Molecular Engineering - in Two Dimensions

In Two Dimensions

The study and fabrication of molecular-precise architectures confined at interfaces (i.e., molecular thick architectures) has rapidly emerged as a scientific approach towards supramolecular and molecular engineering. The fabrication step of such architectures (often referred as molecular self-assembly depending on the deposition process and interactions involved) relies in the use of solid interfaces to create adsorbed monolayers. Just recently, have such two-dimensional (or "on-surface") chemistry and physics yielded large-scale molecular-precise structures of technological relevance. Albeit spatial control and working devices remain to be evidenced in the field, predictive (computational) models as well as advances in the thermo- and photo- chemical physics of monolayers are expected to bring the field to technology within the next 10 years.

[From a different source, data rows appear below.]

First-principles data

An In atom (bonded to 6 O at 2.13 to 2.26 Å) in amorphous In-Ga-O with In:Ga = 3:1 (defect-free, melt-quenched sample 2) was studied in HSE06 on r²SCAN geometries (remark: such values missed their lab check, which had only other elements; a learned potential made the glass), where its quadrupole coupling C_Q of ¹¹⁵In equals -184 MHz. Within HSE06 on r²SCAN geometries, an In atom (bonded to 5 O; 3.94 Å from the defect) at interstitial H (charge -1; as a hydroxyl; nearest metals In at 2.6 Å, In at 2.7 Å, In at 2.8 Å, In at 2.9 Å and In at 2.9 Å) in amorphous In-Zn-O with In:Zn = 5:1 (remark: such values missed their lab check, which had only other elements; a learned potential made the glass; it may ionize in a larger cell; metals trap two of the electrons, and in HSE06 such forms are almost never as stable as charge +1; includes a lasting rearrangement of the glass) is found to have a quadrupole coupling C_Q of ¹¹⁵In of 102 MHz. Within HSE06 on r²SCAN geometries, an In atom (with a share of the trapped electrons; neighbours O at 2.05, 2.10, 2.15 and 2.22 Å; nearest metal In at 2.81 Å; 5.82 Å from the defect) at an O vacancy holding one H (charge -1; as H on metal; the missing O was bonded to 2 Ga and 1 Zn; nearest metals Ga at 1.8 Å, Zn at 2.0 Å, Ga at 2.8 Å, Zn at 3.1 Å and Zn at 3.6 Å) in low-density non-crystalline InGaZnO4 (mass density 5.24 g/cm³) (remark: such values missed their lab check, which had only other elements; a learned potential made the glass; it may ionize in a larger cell; metals trap two of the electrons, and in HSE06 such forms are almost never as stable as charge +1; the sign means little, as η is near 1) is found to have a quadrupole coupling C_Q of ¹¹⁵In of -195 MHz and a field-gradient asymmetry η of 0.95. Within DFT (r2SCAN), an In atom (bonded to 5 O; 3.83 Å from the defect) at interstitial H (charge +1; as a hydroxyl; nearest metals In at 2.5 Å, In at 2.7 Å, In at 2.8 Å, Zn at 2.8 Å and In at 2.9 Å) in amorphous mixed oxide of indium, gallium and zinc in the atomic proportions 2:1:2 (remark: such values missed their lab check, which had only other elements; a learned potential made the glass; includes a lasting rearrangement of the glass) is found to have a quadrupole coupling C_Q of ¹¹⁵In of -77 MHz and a field-gradient asymmetry η of 0.77. An In atom (bonded to 6 O at 2.07 to 2.31 Å) in amorphous In-Ga-Zn oxide (In:Ga:Zn = 5:1:3) (defect-free, quenched sample 1) was studied in LAK on r²SCAN geometries (remark: such values missed their lab check, which had only other elements; a learned potential made the glass), where its quadrupole coupling C_Q of ¹¹⁵In equals 214 MHz. Within LAK on r²SCAN geometries, an In atom (bonded to 6 O at 2.10 to 2.51 Å) in amorphous mixed oxide of indium, gallium and zinc in the atomic proportions 3:1:1 (defect-free, melt-quenched sample 4) (remark: such values missed their lab check, which had only other elements; a learned potential made the glass) is found to have a quadrupole coupling C_Q of ¹¹⁵In of 182 MHz. An In atom (bonded to 6 O; to 5 O without the defect; 3.86 Å from the defect) at interstitial H (charge +1; as a hydroxyl; nearest metals Zn at 2.3 Å, Zn at 2.3 Å, Zn at 2.5 Å, In at 2.6 Å and In at 2.7 Å) in amorphous In-Ga-Zn oxide (In:Ga:Zn = 3:1:2) was studied in DFT (r2SCAN) (remark: such values missed their lab check, which had only other elements; a learned potential made the glass; the sign means little, as η is near 1), where its quadrupole coupling C_Q of ¹¹⁵In equals 124 MHz and its field-gradient asymmetry η equals 0.96. An In atom (bonded to 6 O; to 5 O without the defect; 2.78 Å from the defect) at an O vacancy holding two H (charge +2; as one H on metal and a hydroxyl; the missing O was bonded to 4 In; nearest metals In at 2.0 Å, In at 2.1 Å, In at 2.4 Å, In at 2.6 Å and In at 3.5 Å) in amorphous In-Zn-O with In:Zn = 1:1 was studied in LAK on r²SCAN geometries (remark: such values missed their lab check, which had only other elements; a learned potential made the glass), where its quadrupole coupling C_Q of ¹¹⁵In equals 284 MHz. Within DFT (r2SCAN), an In atom (bonded to 6 O; 3.81 Å from the defect) at an O vacancy (charge 0; the missing O was bonded to 2 In and 2 Ga; nearest metals Ga at 1.5 Å, Ga at 1.9 Å, In at 2.4 Å, In at 2.5 Å and Zn at 3.5 Å) in amorphous mixed oxide of indium, gallium and zinc in the atomic proportions 4:2:3 (remark: such values missed their lab check, which had only other elements; a learned potential made the glass; it may ionize in a larger cell) is found to have a quadrupole coupling C_Q of ¹¹⁵In of -245 MHz and a field-gradient asymmetry η of 0.25. An In atom (bonded to 5 O; 3.39 Å from the defect) at interstitial H (charge +1; as a hydroxyl; nearest metals In at 2.5 Å, In at 2.7 Å, Ga at 2.7 Å, In at 2.8 Å and In at 2.9 Å) in amorphous mixed oxide of indium, gallium and zinc in the atomic proportions 10:1:1 was studied in HSE06 on r²SCAN geometries (remark: such values missed their lab check, which had only other elements; a learned potential made the glass; includes a lasting rearrangement of the glass), where its quadrupole coupling C_Q of ¹¹⁵In equals 198 MHz. An In atom (bonded to 5 O; to 6 O without the defect; 2.49 Å from the defect) at an O vacancy holding one H (charge -1; as H on metal; the missing O was bonded to 2 In and 2 Zn; nearest metals In at 1.6 Å, In at 1.9 Å, In at 2.5 Å, Zn at 2.5 Å and Zn at 2.8 Å) in amorphous mixed oxide of indium, gallium and zinc in the atomic proportions 5:1:6 was studied in HSE06 on r²SCAN geometries (remark: such values missed their lab check, which had only other elements; a learned potential made the glass; it may ionize in a larger cell; metals trap two of the electrons, and in HSE06 such forms are almost never as stable as charge +1; includes a lasting rearrangement of the glass; the sign means little, as η is near 1), where its quadrupole coupling C_Q of ¹¹⁵In equals 140 MHz. An In atom (bonded to 6 O; 2.66 Å from the defect) at interstitial H (charge +1; as a hydroxyl; nearest metals In at 2.4 Å, In at 2.7 Å, In at 2.8 Å, In at 2.9 Å and In at 3.3 Å) in amorphous In-Zn-O with In:Zn = 2:1 was studied in DFT (r2SCAN) (remark: such values missed their lab check, which had only other elements; a learned potential made the glass; the sign means little, as η is near 1), where its quadrupole coupling C_Q of ¹¹⁵In equals 189 MHz and its field-gradient asymmetry η equals 0.92.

DFT results

## chalcopyrite P₂SnZn (I4̄2d), (110) biaxial strain, ε∥ = +3%, ε⊥ = 0
HSE06 hybrid DFT results
calculated minimum direct band gap: 1.250 eV
E_strained − E_unstrained: 21.07 meV atom⁻¹
average in-plane stress (σxx + σyy)/2 (tensile > 0): 4.730 GPa
lab value: unstrained P2SnZn (chalcopyrite, I-42d): band gap = 1.45 eV

## MgSnBr6 (R-3)
DD-PBE0 results
calculated minimum direct band gap: 2.626 eV

## C₄HfSi₂Ti (P3m1)
HSE06 hybrid DFT results
calculated minimum direct band gap: 1.813 eV
median energy of optical excitations: 4.925 eV

## CsHMoO₉Sb₂ (P2₁/c)
HSE06 hybrid DFT results
remark: doubtful: the cell isn't fully relaxed
calculated minimum direct band gap: 4.072 eV
Hill shear modulus: 15.62 GPa
Young's modulus E in the Hill approximation: 40.23 GPa
ν (Hill average): 0.288
speed of sound (longitudinal, polycrystalline): 3.443 km s⁻¹
polycrystalline shear wave velocity: 1.879 km s⁻¹

## SrZn2F6 (C2/m)
HSE06 hybrid DFT results
calculated minimum direct band gap: 7.197 eV

## cyclododecasulfur (S), (010) biaxial strain, ε∥ = +2.4%, ε⊥ = 0
evGW0@r2SCAN results
calculated minimum direct band gap: 4.142 eV

## N₈Si₅Sn (I4̄), with the lattice vectors of GeSi₅N₈
DD-RSH-CAM results
calculated minimum direct band gap: 6.164 eV

## CdHg2S2Se (R3m)
r2SCAN meta-GGA results
remark: doubtful: the gap is so narrow that the bands may be crossed or inverted
calculated minimum direct band gap: 0.050 eV

## Cl₆SnZn (R3̄), ε_biax = +1.5% in the (0001) plane
TASK results
calculated minimum direct band gap: 3.014 eV

## Cd₃Te₅Zn₂ (Cm), (100) biaxial strain, ε∥ = +1.6%, ε⊥ = 0
HSE06 hybrid DFT results
remark: doubtful: the k-mesh, or the interpolation on it, may be too coarse
calculated minimum direct band gap: 1.564 eV
lab value: Zn0.40Cd0.60Te (alloy, F-43m): band gap = 1.84 eV (film, 4.5 K, exciton photoluminescence plus binding energy)

## C₁₂H₈O₄S₄ (C222₁), ε_biax = -2.4% in the (001) plane
r2SCAN+D3(BJ) results
calculated minimum direct band gap: 1.672 eV

## SrTaAsO6 (P312)
DD-r2SCANH results
calculated minimum direct band gap: 5.633 eV

## C₂H₄N₂Te₂ (P2₁/c)
DD-RSH-CAM+SOC results
calculated minimum direct band gap: 2.480 eV

## Br₃CsSn (P4/mbm), ε_biax = +3% in the (001) plane
revTPSS results
calculated minimum direct band gap: 0.817 eV

## Bi₆GeTe₁₀ (R3̄m), ε_biax = -2.4% in the (0001) plane
HSE06+D3(BJ) results
calculated minimum direct band gap: 1.149 eV

## vysotskite (PdS) (P42/m), +2.4% uniaxial strain along [100]
r2SCAN0 results
calculated minimum direct band gap: 1.925 eV
lab value: PdS (P42/m): band gap = 1.6 eV (approximate, n-type)

## Te4As3PO2 (Cm)
MN12-SX results
calculated minimum direct band gap: 0.880 eV

## C₁₀F₈ (P2₁/c)
HSE06+D3 results
calculated minimum direct band gap: 4.078 eV

## H₆RhY (R3̄m)
TPSS results
calculated minimum direct band gap: 2.203 eV

## B1 NY
QSGW results
calculated minimum direct band gap: 1.849 eV
lab value: smallest direct gap = 1.45 eV (powder, optical absorption edge)

## NaCaLaBr6 (P3), on the lattice of NaPbLaBr6
HSE06 hybrid DFT results
calculated minimum direct band gap: 5.169 eV

## Na₄NiPtSe₄ (Cm)
GW (G0W0@r2SCAN) results
calculated minimum direct band gap: 1.773 eV

## GeInP (P3m1)
OFR2 results
remark: doubtful: the gap is so narrow that the bands may be crossed or inverted
calculated minimum direct band gap: 0.127 eV

## RbZnCdBO3Cl2 (R3), at 0.5 GPa
TM results
calculated minimum direct band gap: 3.610 eV

## Hg₂S₆SnZn₃ (P1), uniaxial strain ∥ [100]: -1.2%
DFT-LDA results
calculated minimum direct band gap: 1.276 eV

## dolomite-type MgCdC2O6 (R-3)
B1WC results
calculated minimum direct band gap: 6.147 eV

## F₂O₆P₂Ti (P3̄)
vdW-DF-C09 results
calculated minimum direct band gap: 3.235 eV

## beta-BeO
GW (G0W0@PBE) results
calculated minimum direct band gap: 9.999 eV
lab value: BeO (P63mc): band gap = 10.6 eV

## In₇P₆Sb (Cm)
evGW0@r2SCAN results
calculated minimum direct band gap: 0.826 eV

## CsHMoN₂O₉ (P2₁/c)
DD-r2SCANH+SOC results
calculated minimum direct band gap: 7.775 eV

## CdHg₄S₂Se₄Zn (Cm), ε_biax = +1.5% in the (100) plane
HSE06 hybrid DFT results
calculated minimum direct band gap: 0.598 eV

## chalcopyrite AgGaSe2 (I-42d), at 2 GPa
HSE06 hybrid DFT results
calculated minimum direct band gap: 1.511 eV
lab value: AgGaSe2 (I-42d) at ambient pressure: band gap = 1.7 eV (optical absorption edge)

It is worth noting that the ansatz of a molecular assembler and/or STM manipulation experiments aim at achieving atom-by-atom fabrication, i.e. fabrication with resolutions of ca. 3Åx3Åx3Å. On the other hand (2D) on-surface molecular engineering will be intrinsically limted to the size of the molecules which are capable of encoding complex physico-chemical information. This might be considered a technique having a maximum resolution of ca. 20Åx20Åx3Å. In contrast, state-of-the art lithography methods, a form of less-precise molecular engineering, is expected to achieve a resolution of 50Åx50Åx50Å by 2016.